Few Drivers Slow Down in School Zones, Study Finds

Reviewed by Annie Finnegan

Oct. 4, 2000 (Washington) -- Most people driving in school zones exceed the speed limit, risking the lives of children who are too young to know how to protect themselves, according to a national survey released Wednesday.

"The results of this survey are a red flag for families," says Heather Paul, PhD, executive director of SAFE KIDS, an organization devoted to preventing childhood injuries that was the sponsor of the survey. "We thought there would be speeding, but not to this extent."

The survey, the first of its kind, was based on an analysis of more than 16,000 vehicles passing through 63 school zones in 29 cities during September. About 65% of the vehicles passing through school zones during before- and after-school hours travel over the speed limit, it shows, with almost a quarter going at least 10 mph above the limit, and another third at least 30 mph above.

That could spell a serious problem.
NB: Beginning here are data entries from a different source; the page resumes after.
{"compound": "Mg15Te4Se11(104) surface", "space_group": "P21", "method": "r2SCAN", "surface energy [J/m²]": 0.45}
{"compound": "Ba3Ru8O24", "space_group": "P2/m", "method": "r2SCAN", "density [g/cm³]": 4.97, "energy above competing phases [meV/atom]": 47, "cohesive energy [eV/atom]": 5.01}
{"compound": "Ba2Ga", "space_group": "Pnma", "method": "r2SCAN+rVV10", "remark": "the magnetic order is undecided", "largest atomic moment [μB]": 0.16, "magnetisation [T]": 0.05, "size of the spin polarisation at Fermi level [%]": 8, "lead of parallel spins over the best other order [meV per magnetic atom]": 3}
{"compound": "LuY3Cu4Mg12S20", "space_group": "Pmm2", "system": "ion: Mn2+", "method": "a hybrid's calculation of manganese's light (HSE06 ΔSCF on r2SCAN+U's structure, scaled to measurement)", "energy of Mn²⁺'s emission [eV]": 1.72}
{"compound": "NbCuSi", "space_group": "P4/nmm", "method": "r2SCAN, at 300 K with vibrations", "volume at 300 K with vibrations by r2SCAN [Å³ per atom]": 14.06}
{"compound": "MnIn17Ga18As35S", "space_group": "Pm", "method": "r2SCAN+rVV10", "shear modulus [GPa]": 35, "Young's modulus [GPa]": 90}
{"compound": "Zr2TeO6", "space_group": "P21/c", "method": "r2SCAN", "density [g/cm³]": 5.87, "energy above competing phases [meV/atom]": 25, "cohesive energy [eV/atom]": 6.24}
{"compound": "BaSrHf2Pd4", "space_group": "P4/mmm", "system": "face: (0 0 1)", "method": "PBEsol, with faces that a learned potential relaxed and DFT didn't", "formation energy of a 5 nm particle, from slabs that a learned potential relaxed and DFT didn't [eV per atom]": -0.393}
{"compound": "CoAl3(21-30) surface", "space_group": "P63/mmc", "system": "without spin polarization", "method": "r2SCAN", "work function [eV]": 4.41}
{"compound": "Tl4TiO4", "space_group": "C2", "method": "r2SCAN+rVV10", "formation energy [eV per atom]": -1.60}
{"compound": "V3Co4Be7Si", "space_group": "Fm-3m", "system": "(100) surface", "method": "r2SCAN", "surface energy [J/m²]": 2.69}
{"compound": "Lu2S3 (lutetium sesquisulfide)", "space_group": "Fddd", "method": "r2SCAN", "magnetic moment [μB per atom]": 0.00}
{"compound": "Cd4ZnTe5", "space_group": "R3m", "system": "(11-20) surface", "method": "the study of adsorption in HSE06 (starting from r2SCAN+rVV10's structures)", "adsorption energy of O by HSE06 [eV]": 2.04, "adsorption energy of S by HSE06 [eV]": 0.75, "adsorption energy of O less that of S by HSE06 [eV]": 1.29}
{"compound": "Nb5P4(110) surface", "space_group": "I4/m", "method": "r2SCAN", "remark": "on (110), next to Nb", "barrier to splitting gaseous H2 in r2SCAN [eV]": 0.3, "barrier to splitting adsorbed H2 in r2SCAN [eV]": 0.58, "transition-state energy for splitting H2 in r2SCAN [eV]": 0.30, "energy of H2's fragments side by side in r2SCAN [eV]": 0.14}
{"compound": "Pt4GeAs7", "space_group": "R3", "method": "r2SCAN", "magnetic moment [μB per atom]": 0.00}
{"compound": "SrLaSiO3N(101) surface", "space_group": "Pnma", "method": "r2SCAN", "surface energy [J/m²]": 0.89}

Calculated properties

* InTaCl3 [R-3, rhombohedral]: r2SCAN with spin-orbit coupling bandgap computed using r2SCAN with SOC 0.70 eV
* Ge2SiAs2 [C2/m, monoclinic]: r2SCAN0 E_f -0.04 eV atom⁻¹
* Re2IrAl2 [I4/mmm, tetragonal], gap: HSE06: PBEsol, with independent particles thickness giving an optical density (OD) of 3 at a wavelength of 193 nm 46 nm, n (film, λ = 193 nm) 1.93, k (film, λ = 193 nm) 2.30
* ZnSc8Hf3Zr4N16 [R3m, rhombohedral]: r²SCAN K0 233 GPa
* Ag2Sn2Te3 [R-3m, rhombohedral]: HSE06+D3 average volume per atom 27.2 Å3/atom
* MgCoB4 [Cmmm]: r²SCAN E_f -0.24 eV atom⁻¹
* ZnNiMn2O6 [R3, rhombohedral]: r2SCAN+U average volume per atom 9.6 Å3/atom
* Ba4Ni3O9 [P321, trigonal], temperature: 300: Boltzmann equation in PET-OMat, on a structure that the potential relaxed and DFT didn't coherence (tunnelling) conductivity normalised to total κL at 300 K (BTE, MLIP force constants) 37.82 %, fraction of the scattering of heat-carrying phonons arising from four-phonon (4ph) processes at 300 K in a Boltzmann transport calculation with a machine learning interatomic potential (MLIP) 6.8 %, Λ at κ_cum/κL = 0.5 (MLP-based phonon BTE, 300 K) 14.1 nm, lattice thermal conductivity κa at 300 K (Boltzmann transport, ML potential) 0.94 W m⁻¹ K⁻¹, κL along b at 300 K (BTE, MLIP) 0.94 W m⁻¹ K⁻¹, c-axis lattice thermal conductivity at 300 K from the Boltzmann transport equation with a machine-learned potential 1.64 W m⁻¹ K⁻¹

Pedestrian injury is the second leading cause of unintentional injury-related death among children aged 5 to 14, according to federal figures. Each year, 650 pedestrians 14 and under die in motor-vehicle-related crashes, and 20,000 more are injured.

Based on those figures, the absolute number of traffic-related deaths of children has declined about 33% over the last decade. But the survey shows that is a result of more parents driving their children to school, rather than drivers exercising more caution, Paul tells WebMD.

"The survey is a sort of litmus test of drivers," she says, while noting that people who speed through school zones also are more likely to speed with children in the car -- another major cause of childhood injuries. "If cars speed in areas most sacred for children, we know that child pedestrians are at risk on our community streets. It's time to turn this trend around."

According to federal figures, a child's risk of being killed is about 40% when he or she is hit by a vehicle traveling at 30 mph, and approximately 80% when hit by a vehicle traveling 40 mph. The speed limit in most school zones is about 15 mph.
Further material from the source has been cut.